Yes. See https://github.tik.uni-stuttgart.de/frankemx/damast/issues/64

tutebatti commented 2 years ago

Ok. As @rpbarczok told me, simplified should be mostly consistent in that it represents (i.e., at least one of strings in simplified represents) a "normalized" form of transcription. It is sufficient to make that transparent to the user.

(It would be preferable, of course, if the transcription was automatically normalized according to given patterns and the results stored in a separate column. Apparently, this is not (easily) implementable. Entering simplified transcriptions manually is prone to errors.)

rpbarczok commented 2 years ago

I forgot to mention that we also add an english simplified transcription in the simplified table (e.g. gh, kh, j, sh etc.). Usually we use the simplified english transcription as the main name, but in the case that there is more than one Arabic variant. E.g. in the case of al-Ahsa. For the name variant هجر, we give the transcript Haǧar, and the simplified forms Hagar and Hajar.

tutebatti commented 2 years ago

but in the case that there is more than one Arabic variant

@rpbarczok, you mean "but only in the case that"...?

What is more, I'm not sure what to tell the user regarding what you stated.

mfranke93 commented 2 years ago

Just my 2 cents: We included this originally to make the search a bit more powerful and also forgiving. So, we wouldn't have to type names exactly (with the ǧ etc.), but could use a Latin g. Since this is quite hard to do only in software (there are a lot of letters with diacritics, hard not to miss some, ...) we decided it would be good to save the typical "latinified" names in the database. In my opinion, this is an implementation detail users do not need to know about at all. The only thing to communicate here would be that the search box is a bit more forgiving regarding exact spelling (or accepts variant spellings of places).

rpbarczok commented 2 years ago

I am sorry, the sentence was mutilated when editing it. What I mean is: For Arabic and other forms, we usually have one transcribed form in the transcription system of the DMG. Additional, we save the basic form of the letters in the simplified forms. We later decided also to include the simplified english trancription. So basically you can inform that the user usually should find a place also by entering the basic forms of the letters and by looking for a simplified English transcription, e.g. Hajar.

tutebatti commented 2 years ago

The only thing to communicate here would be that the search box is a bit more forgiving regarding exact spelling (or accepts variant spellings of places).

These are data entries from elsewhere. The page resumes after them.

Computed values

Formula & Case & Functional & Remark & Result \\
\hline
amorphous In-Ga-Zn-O (In:Ga:Zn = 10:1:1) & O atom (bonded to 2 Ga and 1 Zn; 2.84 Å from the defect) at an O vacancy holding two H (charge 0; as two H on metals; the missing O was bonded to 2 In, 1 Ga and 1 Zn; nearest metals Ga at 2.2 Å, Zn at 2.2 Å, In at 2.2 Å, In at 2.3 Å and In at 3.6 Å) & r2SCAN & such values missed their lab check; a learned potential made the glass & ¹⁷O quadrupolar coupling constant C_Q 4.39 MHz; η$_{Q}$ 0.33 \\
amorphous Ga2O3 & O atom (bonded to 3 Ga; 3.67 Å from the defect) at an O vacancy holding one H (charge -1; as H on metal; the missing O was bonded to 3 Ga; nearest metals Ga at 1.8 Å, Ga at 1.9 Å, Ga at 2.4 Å, Ga at 3.3 Å and Ga at 3.6 Å) & HSE06 on r²SCAN geometries & such values missed their lab check; a learned potential made the glass; metals trap two of the electrons, and in HSE06 such forms are almost never as stable as charge +1 & ¹⁷O quadrupolar coupling constant C_Q 4.24 MHz \\
amorphous oxide of In and Ga in the atomic ratio 1:2 & O atom (neighbours Ga at 1.84 Å (which has 4 O), Ga at 1.86 Å (5 O), In at 2.40 Å (6 O); 2.36 Å from the defect) at interstitial H (charge -1; as H on metal; nearest metals Ga at 1.5 Å, Ga at 2.2 Å, Ga at 2.8 Å, Ga at 3.1 Å and Ga at 3.7 Å) & HSE06 on r²SCAN geometries & such values missed their lab check; a learned potential made the glass; usually not the lowest form at this charge; includes a lasting rearrangement of the glass & ¹⁷O quadrupolar coupling constant C_Q -6.01 MHz; η$_{Q}$ 0.40 \\
amorphous In-Ga-Zn oxide (In:Ga:Zn = 2:2:1) & O atom (bonded to 1 In, 2 Ga and 1 Zn; 3.21 Å from the defect) at interstitial H (charge -1; as a hydroxyl; nearest metals Ga at 2.4 Å, In at 2.6 Å, In at 2.7 Å, In at 3.2 Å and In at 3.2 Å) & HSE06 on r²SCAN geometries & such values missed their lab check; a learned potential made the glass; metals trap two of the electrons, and in HSE06 such forms are almost never as stable as charge +1; includes a lasting rearrangement of the glass & ¹⁷O quadrupolar coupling constant C_Q -3.01 MHz \\
InGaZnO$_{4}$ (amorphous, low density, 5.24 g/cm³) & O atom (bonded to 2 Ga and 1 Zn; 3.22 Å from the defect) at an O vacancy (charge 0; the missing O was bonded to 1 Ga and 2 Zn; nearest metals Zn at 1.4 Å, Zn at 1.6 Å, Ga at 1.6 Å, Zn at 3.5 Å and Ga at 3.6 Å) & HSE06 on r²SCAN geometries & such values missed their lab check; a learned potential made the glass & ¹⁷O quadrupolar coupling constant C_Q 3.80 MHz \\
amorphous In-Ga-Zn-O (In:Ga:Zn = 1:1:4) & O atom (bonded to 3 In and 1 Zn at 2.05 to 2.16 Å), non-defective cell, melt-quench realization 4 & LAK on r²SCAN geometries & such values missed their lab check; a learned potential made the glass & ¹⁷O quadrupolar coupling constant C_Q 2.24 MHz \\
amorphous In-Ga-Zn-O (In:Ga:Zn = 5:1:3) & O atom (bonded to 3 In and 1 Zn; 3.35 Å from the defect) at interstitial H (charge +1; as a hydroxyl; nearest metals In at 2.6 Å, Zn at 2.6 Å, In at 2.6 Å, In at 2.6 Å and In at 2.7 Å) & LAK on r²SCAN geometries & such values missed their lab check; a learned potential made the glass; the sign means little, as η is near 1 & ¹⁷O quadrupolar coupling constant C_Q -1.34 MHz \\
amorphous In-Ga-Zn-O (In:Ga:Zn = 4:1:1) & O atom (bonded to 4 In; 2.74 Å from the defect) at an O vacancy (charge 0; the missing O was bonded to 4 In; nearest metals In at 1.6 Å, In at 2.0 Å, In at 2.2 Å, In at 2.6 Å and Ga at 3.7 Å) & HSE06 on r²SCAN geometries & such values missed their lab check; a learned potential made the glass; it may ionize in a larger cell; the sign means little, as η is near 1 & ¹⁷O quadrupolar coupling constant C_Q -3.39 MHz \\
amorphous oxide of In and Zn in the atomic ratio 1:2 & O atom (bonded to 2 In and 2 Zn at 2.04 to 2.26 Å), non-defective cell, melt-quench realization 2 & r2SCAN & such values missed their lab check; a learned potential made the glass & ¹⁷O quadrupolar coupling constant C_Q -2.20 MHz; η$_{Q}$ 0.76 \\
amorphous In-Ga-Zn-O (In:Ga:Zn = 3:1:1) & O atom (bonded to 3 In and 1 Ga; 3.12 Å from the defect) at an O vacancy (charge 0; the missing O was bonded to 1 In and 2 Ga; nearest metals Ga at 1.6 Å, In at 1.7 Å, Ga at 2.4 Å, Zn at 2.6 Å and In at 3.4 Å) & LAK on r²SCAN geometries & such values missed their lab check; a learned potential made the glass & ¹⁷O quadrupolar coupling constant C_Q 3.34 MHz \\
amorphous oxide of In and Zn in the atomic ratio 5:1 & O atom (bonded to 3 In at 2.07 to 2.16 Å), non-defective cell, melt-quench realization 2 & HSE06 on r²SCAN geometries & such values missed their lab check; a learned potential made the glass & ¹⁷O quadrupolar coupling constant C_Q 6.39 MHz \\
amorphous In-Ga-Zn-O (In:Ga:Zn = 2:1:1) & O atom (bonded to 2 In and 1 Ga; 2.76 Å from the defect) at an O vacancy holding two H (charge +2; as one H on metal and a hydroxyl; the missing O was bonded to 2 Ga and 1 Zn; nearest metals Ga at 1.8 Å, Ga at 1.9 Å, Zn at 2.1 Å, Ga at 2.5 Å and Ga at 3.7 Å) & HSE06 on r²SCAN geometries & such values missed their lab check; a learned potential made the glass & ¹⁷O quadrupolar coupling constant C_Q 5.80 MHz \\
am-In$_{2}$O$_{3}$ & O atom (bonded to 4 In at 2.14 to 2.29 Å), non-defective cell, melt-quench realization 3 & r²SCAN with semicore states & such values missed their lab check; a learned potential made the glass & ¹⁷O quadrupolar coupling constant C_Q -1.93 MHz \\
amorphous In-Ga-Zn oxide (In:Ga:Zn = 3:1:2) & O atom (bonded to 3 In and 1 Zn at 2.13 to 2.20 Å), defect-free, quenched sample 7 & r2SCAN & such values missed their lab check; a learned potential made the glass; the sign means little, as η is near 1 & ¹⁷O quadrupolar coupling constant C_Q 1.24 MHz; η$_{Q}$ 0.94 \\
amorphous In-Ga-Zn-O (In:Ga:Zn = 3:2:1) & O atom (bonded to 2 In, 1 Ga and 1 Zn; 2.61 Å from the defect) at an O vacancy holding one H (charge -1; as H on metal; the missing O was bonded to 3 In and 1 Ga; nearest metals Ga at 2.0 Å, In at 2.3 Å, In at 2.3 Å, In at 2.8 Å and Zn at 3.5 Å) & HSE06 on r²SCAN geometries & such values missed their lab check; a learned potential made the glass; it may ionize in a larger cell; metals trap two of the electrons, and in HSE06 such forms are almost never as stable as charge +1; includes a lasting rearrangement of the glass & ¹⁷O quadrupolar coupling constant C_Q -3.19 MHz \\
amorphous In-Ga-Zn oxide (In:Ga:Zn = 5:1:6) & O atom (bonded to 4 In; 3.17 Å from the defect) at an O vacancy holding one H (charge +1; as H on metal; the missing O was bonded to 4 In; nearest metals In at 1.9 Å, In at 2.3 Å, In at 2.3 Å, In at 2.4 Å and In at 3.8 Å) & HSE06 on r²SCAN geometries & such values missed their lab check; a learned potential made the glass; the sign means little, as η is near 1 & ¹⁷O quadrupolar coupling constant C_Q -1.66 MHz \\
amorphous oxide of In and Zn in the atomic ratio 1:3 & O atom (bonded to 1 In and 3 Zn; to 1 In and 4 Zn without the defect; 3.40 Å from the defect) at interstitial H (charge +1; as a hydroxyl; nearest metals Zn at 2.3 Å, Zn at 2.3 Å, Zn at 2.5 Å, Zn at 2.5 Å and In at 2.6 Å) & HSE06 on r²SCAN geometries & such values missed their lab check; a learned potential made the glass & ¹⁷O quadrupolar coupling constant C_Q -2.45 MHz \\
amorphous In-Ga-Zn-O (In:Ga:Zn = 2:1:2) & O atom (bonded to 1 In, 1 Ga and 1 Zn; 2.89 Å from the defect) at an O vacancy (charge 0; the missing O was bonded to 1 In, 1 Ga and 2 Zn; nearest metals Zn at 1.6 Å, Ga at 1.8 Å, Zn at 1.8 Å, In at 2.9 Å and Zn at 3.4 Å) & r2SCAN & such values missed their lab check; a learned potential made the glass & ¹⁷O quadrupolar coupling constant C_Q 4.94 MHz; η$_{Q}$ 0.36 \\
amorphous In-Zn oxide (In:Zn = 1:5) & O atom (bonded to 1 In and 3 Zn; 2.95 Å from the defect) at an O vacancy holding one H (charge -1; as H on metal; the missing O was bonded to 4 Zn; nearest metals Zn at 1.8 Å, Zn at 1.9 Å, Zn at 2.2 Å, Zn at 2.8 Å and Zn at 3.4 Å) & LAK on r²SCAN geometries & such values missed their lab check; a learned potential made the glass; it may ionize in a larger cell; metals trap two of the electrons, and in HSE06 such forms are almost never as stable as charge +1 & ¹⁷O quadrupolar coupling constant C_Q -2.44 MHz \\
amorphous In-Ga-Zn oxide (In:Ga:Zn = 4:2:3) & O atom (bonded to 1 In and 2 Ga; 3.25 Å from the defect) at interstitial H (charge -1; as a hydroxyl; nearest metals Zn at 2.5 Å, In at 2.7 Å, In at 2.7 Å, In at 2.9 Å and Ga at 3.1 Å) & r2SCAN & such values missed their lab check; a learned potential made the glass; it may ionize in a larger cell; metals trap two of the electrons, and in HSE06 such forms are almost never as stable as charge +1 & ¹⁷O quadrupolar coupling constant C_Q 5.45 MHz; η$_{Q}$ 0.17 \\
amorphous In-Ga-Zn oxide (In:Ga:Zn = 1:4:1) & O atom (bonded to 2 Ga and 2 Zn at 1.88 to 2.07 Å), defect-free, quenched sample 2 & HSE06 on r²SCAN geometries & such values missed their lab check; a learned potential made the glass & ¹⁷O quadrupolar coupling constant C_Q -3.06 MHz \\
amorphous In-Ga oxide (In:Ga = 2:1) & O atom (bonded to 3 Ga; 3.63 Å from the defect) at an O vacancy (charge +2; the missing O was bonded to 3 In and 1 Ga; nearest metals Ga at 2.1 Å, In at 2.4 Å, In at 2.6 Å, Ga at 3.2 Å and In at 3.3 Å) & HSE06 on r²SCAN geometries & such values missed their lab check; a learned potential made the glass & ¹⁷O quadrupolar coupling constant C_Q 6.22 MHz \\
amorphous oxide of In and Ga in the atomic ratio 1:1 & O atom (bonded to 2 In and 1 Ga at 1.85 to 2.23 Å), non-defective cell, melt-quench realization 3 & HSE06 on r²SCAN geometries & such values missed their lab check; a learned potential made the glass & ¹⁷O quadrupolar coupling constant C_Q -4.51 MHz \\
amorphous In-Ga-Zn-O (In:Ga:Zn = 2:1:3) & O atom (of a hydroxyl; neighbours Zn at 1.97 Å (which has 4 O), Ga at 2.18 Å (5 O), In at 2.26 Å (6 O); H at 1.009 Å; 1.01 Å from the defect) at interstitial H (charge -1; as a hydroxyl; nearest metals Ga at 2.4 Å, Zn at 2.5 Å, Zn at 2.5 Å, In at 2.5 Å and Zn at 2.6 Å) & r2SCAN & such values missed their lab check; a learned potential made the glass; it may ionize in a larger cell; metals trap two of the electrons, and in HSE06 such forms are almost never as stable as charge +1; includes a lasting rearrangement of the glass & ¹⁷O quadrupolar coupling constant C_Q -3.64 MHz; η$_{Q}$ 0.58 \\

I might not be the average user in that case, but I would want to know how the search works exactly and how I can reproduce results. But I will certainly find an explanation (which you will correct, if necessary) for the current behavior. This is already pretty good:

So basically you can inform that the user usually should find a place also by entering the basic forms of the letters and by looking for a simplified English transcription, e.g. Hajar.